The Rhythm Section - Movie Review

Revenge is not worthwhile, they say. Well, it depends on the cause after all. Sometime, getting back at someone is not to get even but to gain peace. For some please, ignoring or shrugging off is the best solution while a few go to any length to get even, take revenge, at times risking what they have, wondering whether it was all worthwhile. Like the film’s protagonist Stephanie Patrick. To each, their own.


Stephanie (Blake Lively) is a happy kind in a family of four with her sister and parents. Even as she reminisces the good old times she’s had, we hear a voice asking her to go to the front bedroom for a Client is waiting. With a “drugged for several years-look” and ready to strip to get laid as a prostitute in downtown London, Stephanie asks the client to first pay and borrows a Cigarette. Only that the “Client” is there to – well, talk to her. Rather, talk her out. Keith Proctor (Raza Jaffrey) is a freelance Investigative Journalist and tells her that her parents didn’t die in a plane crash, rather it was a bombing by an Islamic terrorist to kill a liberal from the same community. She refuses to believe this narrative, perhaps due to her neuropsychiatric mental status. But later, she decides to run away from where she lived and is shocked to see the kind of work that Proctor has done all alone. Proctor explains the whole story – Reza Mohammad (Twfeek Barhom) had designed the bomb under the instructions of U-17, the code name for an unknown Bossman to eliminate Muslim reformer Abdul Kaif. Even as she steals money from Proctor’s apartment to buy drugs and a gun to kill Reza, she is trumped – Proctor is shot dead and Reza escapes after she comes close to him at the canteen of the University of London.
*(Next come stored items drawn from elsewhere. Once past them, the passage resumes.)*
DFT results

crystal, space group, method, calculated smallest direct gap [eV]
Ba₂SrW₂O₉, "R3̄m, #166", r2SCAN meta-GGA, 3.162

DFT results

formula & space group & functional & result \\
\hline
Cu2FeAlO5 & Pna21 & r2SCAN+U & maximum on-site magnetic moment 3.91 Bohr magnetons; spontaneous magnetization 0.40 T; magnetic energy difference ΔE = E_other − E_FM (lowest-energy other order) -43 meV per magnetic atom \\
CaBi2ZrS6 & P21/c & r²SCAN & volume 25.4 Å3/atom \\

DFT results

Within DFT-PBEsol, BaSrZr₂O₆ (No. 123) ([100] axis strained uniaxially by +0.8%) is found to have a volume per atom of 14.4 Å³/atom.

formula & symmetry & theory & electron effective mass m* [mₑ] \\
\hline
Ge$_{3}$Si$_{7}$ & No. 44 & GGA-PBEsol & 0.27 \\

Based on some code on Proctor’s wall, Stephanie reaches rural Scotland to meet B, an ex-MI6 agent who was helping Proctor to build thee full story of the bombing. Initially, B – Boyd (Jude Law) refuses to take her seriously, quipping “You’re not a tragedy, you are a F***k**g Cliché”. Over time, she get motivated to take full revenge on her detractors and trains ably under B. She is sent to Madrid, Spain to meet Marc Serra (Sterling Brown), a former CIA Agent who could possibly give leads to find U-17. Stephanie, in disguise is on a killing spree and moves to New York where Reza has a new assignment now – to bomb a public peace rally, ironically. She manages to kill Reza and avert the public bombing saving innocent lives. But she also reaches back and eliminates Marc, who was none other than U-17 and was using her to eliminate all those who were involved in the trail all along.


The 100+ min drags at parts, but at the end, there is a sense of satisfaction – just like Stephanie – that the revenge got her peace. As I said before, there is nothing right or wrong at revenge. After all, it’s a question of “at what cost” and “is there anything (more) to lose”.
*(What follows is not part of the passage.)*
Calculated properties

cubic PbHfO3 in Pm-3m by DFT (LDA) → calculated VBM–CBM gap 2.39 eV [observed: PbHfO3 (perovskite, Pbam): band gap = 3.4 eV (optical measurement)]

The film, written by Mark Burnell, who had also written a novel by the same name, is produced by EON Productions and Global Road Entertainment, the same company which produces James Bond films and Mission Impossible franchises. Produced at an estimated USD 50 million and released in Jan. ’21, though production began as early as 2017, the film is one of the worst flops of the century collecting no more than 2 million US dollars. The film released in Amazon where viewers are having a critical view of the narrative and Blake’s remarkable transformation from her modelling days to now.


If compared to Indian standards, the film is relatable to Director Mani Ratnam’s overtures where some legends like him make a film for the love of storytelling and cinema. While the film is slow and boring in parts, it’s a very different kind of version to watch on the small screen, especially when one’s spirits are not at their best. However, the question the viewer must ask themselves is – “Is revenge worthwhile?”. Only he or she can answer.